Ambiguous in nature, Fang's works have often been viewed as expressing a feeling of disillusionment associated with the years immediately after 1989.

Born in 1963 in Handan, North China's Hebei Province, Fang Lijun had cemented his name in the art world as a leading artist in the Chinese artistic movement entitled "Cynical Realism" by the 1990s. One of the dominant styles that developed just after the Tiananmen protests, Cynical Realism was seen to typify the pervasive feeling of disillusionment after 1989, with its use of humor and irony.

Caught in the midst of this chaotic milieu, urban artists such as Fang produced works that were seen as reflecting the nation's burgeoning feelings of skepticism. With his trademark bald-headed youthful subjects, Fang's paintings were seen to illustrate the Cynical Realist notion of lost idealism, and a more realistic yet ironic view of changing Chinese society.

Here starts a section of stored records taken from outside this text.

Simulation summary

At the r2SCAN meta-GGA level, NaMoOF2 (space group C2/c, no. 15) shows a magnetization M of 0.00 μ_B/atom.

DFT results

RPBE ΔSCF on r²SCAN+rVV10 geometries predicts that an S atom (in C4H9S; bonded to C, and to 3 Mo of the surface) of reacted BuSH (split into C4H9S (on Mo) and H (on Mo)) on bare Mo(110) (coverage 0.89 per nm²) (remark: not checked against measurements; other products may be lower) has a core-level S 2p3/2 binding-energy shift (relative to S bonded to H and C in gaseous BuSH, after adding the adsorbate-free surface's work function) of -1.82 eV.
HSE06 ΔSCF on r²SCAN+rVV10 geometries predicts that an S atom (in SH; bonded to H, and to Zr of the surface) of reacted H2S (split into SH (on Zr) and H (on O)) on bare m-ZrO₂(-111) surface (coverage 0.75 per nm²) (remark: not checked against measurements; other products may be lower) has a ΔBE(S 2p3/2) vs. gas-phase H₂S (reference S bonded to 2 H) of -3.57 eV.
r²SCAN ΔSCF on r²SCAN+rVV10 geometries predicts that an S atom (bonded to 2 H, and to Hf of the surface) of intact adsorbed H2S on a-HfO₂ (6.7 OH/nm²) (coverage 0.84 per nm²) (remark: not checked against measurements; one small patch, and a learned potential made the glass) has a ΔBE(S 2p3/2) vs. gas-phase H₂S (reference S bonded to 2 H) of -1.40 eV, an initial-state contribution to the sulfur 2p3/2 chemical shift from sulfur with 2 bonded hydrogen neighbours in H₂S vapour of 0.42 eV and a core-hole screening part of the S 2p3/2 CLS relative to S coordinated to 2 H in an isolated H₂S molecule of -1.82 eV.
PBEsol ΔSCF on r²SCAN+rVV10 geometries gives an S atom (bonded to 3 Ir of the surface) of reacted COS (split into CO (on Ir) and S (on Ir)) on pristine Ir(111) (coverage 0.98 per nm²) (remark: not checked against measurements; other products may be lower) a S 2p3/2 binding energy plus the adsorbate-free surface's work function minus the 2p3/2 binding energy of S bonded to C in gaseous COS of -2.89 eV.
RPBE ΔSCF on r²SCAN+rVV10 geometries gives an S atom (bonded to O and Cl, and to Al of the surface) of intact adsorbed SOCl2 on bare RuAl(110) (coverage 1.00 per nm²) (remark: not checked against measurements; partly dissociated, with a bond stretched by over 18%; at best metastable, as a reacted form is lower) a S 2p3/2 core-level shift relative to S bonded to O and 2 Cl in gas-phase SOCl₂, with the work function of the adsorbate-free surface added of -6.58 eV.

ordered Mg1.5Hg0.5OF2 (space group #12) by HSE06 => calculated least direct gap 5.79 eV, density 4.32 g/cm³, energy above competing phases -2 meV/atom
CoMnS2 (space group #122) by r2SCAN => largest atomic moment 4.06 μB, magnetisation 0.30 T, lead of parallel spins over the best other order -249 meV per magnetic atom
Al2O13Sn4Zr (space group #10), (100)-oriented surface by r2SCAN => surface energy 1.39 J/m²
ordered Ba0.5Sr0.5MgTaN3 (space group #13) by a learned potential, on slabs that it relaxed and DFT didn't => mean surface energy of the equilibrium shape, from slabs that a learned potential relaxed and DFT didn't 1.43 J/m², share of the equilibrium shape on its main form of face, from slabs that a learned potential relaxed and DFT didn't 20 %, flatness of the equilibrium shape, from slabs that a learned potential relaxed and DFT didn't 1.3, elongation of the equilibrium shape, from slabs that a learned potential relaxed and DFT didn't 1.01, sphericity of the equilibrium shape, from slabs that a learned potential relaxed and DFT didn't 0.94
AgAlCd2O4 (space group #82) by r2SCAN => volume 14.4 Å³ per atom
AsBa4Se3 (space group #139) by r2SCAN+rVV10 => shear modulus 20 GPa, Young's modulus 52 GPa
Ba4Ta2S9 (space group C2/c) by r2SCAN => energy of formation -1.90 eV per atom
Li2O4SiSr (space group #121) by r2SCAN+U, at the ground state's structure => estimated depth of Ce³⁺'s 5d level below the conduction band 1.57 eV
AsGeN2Sr6 (space group #31) by r2SCAN => volume 26.7 Å³ per atom
Al2BeCu2S6Se4Zn5 (space group #5) by HSE06 => volume 20.0 Å³ per atom
LaLuO5V (space group #62) by HSE06 => calculated least direct gap 3.29 eV, density 6.63 g/cm³, energy above competing phases 44 meV/atom
BNTi2 (space group #194) by r2SCAN => volume 10.2 Å³ per atom
Pt7Rh9Ta4 (space group #123) by r2SCAN => bulk modulus 281 GPa
T′-La2PdO4 (space group I4/mmm) by r2SCAN => volume 14.8 Å³ per atom [experiment: volume = 14.82 Å³/atom (diffraction)]
IrMgOsTa (space group #216), (110)-oriented surface by r2SCAN => surface energy 2.78 J/m²
O9Ta2Zn4 (space group #165), (0001)-oriented surface by r2SCAN => surface energy 0.80 J/m²
ordered LaTa1.5Nb1.5O9 (space group #174) by r2SCAN => mean surface energy of the equilibrium shape 0.43 J/m², flatness of the equilibrium shape 1, elongation of the equilibrium shape 2.08, formation energy of a 5 nm particle -2.871 eV per atom
Ge2Ir3O10 (space group #65) by r2SCAN => bulk modulus 281 GPa
AlAsMgS4Zn3 (space group #1) by r2SCAN => energy of formation -1.03 eV per atom
Be3CdS4 (space group #4) by HSE06 => calculated band gap 4.55 eV
Ag4O5Te (space group #15) by an optimally tuned hybrid (PBE-based) => tuned share of exact exchange at short range 41.0 %, spread of the Wannier function that it's tuned on 0.71 Å²
CuGa2O6P (space group #5), (201)-oriented surface by r2SCAN (remark: may be polar) => surface energy 0.92 J/m²
B2La2N2Ni2OSr (space group #139) by r2SCAN+rVV10 (remark: the magnetic order is undecided) => net moment 0.06 μB per atom
SSi3Th2 (space group #63) by LDA => energy of formation -0.97 eV per atom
First-principles data

Task: estimate the r2SCAN meta-GGA result for In3Cu5O4 (Cm) (P = 4.5 GPa).
Answer: calculated band gap 0.00 eV

Task: estimate the r2SCAN meta-GGA result for Ti2MoN3 (Immm) (P = 12 GPa).
Answer: longest Ti bond length in the first coordination shell 2.115 Å and relative volume change -3.493 %

Q: What does HSE03 give for Au2CdMnCl6 (R3)?
A: The maximum spin magnetic moment on a single atom is 4.542 μ_B.

Task: estimate the LAK result for Si (elemental silicon).
Answer: volume 20.4 Å3/atom
When it is measured, the volume is 20.02 Å³/atom (diffraction).

Q: What does HSE06 hybrid DFT give for MnSe (Fm-3m)?
A: The maximum spin magnetic moment on a single atom is 4.397 μ_B.

Q: What does DFT (PBE) give for DyMn4Al8 (I4/mmm)?
A: The volume is 15.1 Å3/atom.

Q: What does PET-OMAD-S (machine-learned potential) give for Pb5SnS4Se2 (C2/m) (under uniaxial strain of +3% in the [010] direction)?
A: The volume is 26.4 Å3/atom.

Task: estimate the PET-OMat-S (machine-learned potential) result for TaSiC2 (P3m1) (-0.5% biaxial strain in the (0001) plane).
Answer: strain energy 0.686 meV per atom and average in-plane normal stress (+ tensile, − compressive) -1.820 GPa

In one of Fang's better known images, "Untitled," from 1992, a lone man stands in the foreground, either yawning or yelling as three figures stand in the background, identical in their blank expressions. Marking the clash between the old and the new, it shows a disjuncture between the complacency of conformity and a yearning for individuality, marking just some of the prevailing conflicts and desires of the time. And yet, the meaning is not particularly clear. Focusing on facial expressions that communicated a multitude of emotions, Fang purposely created scenes with enigmatic narratives.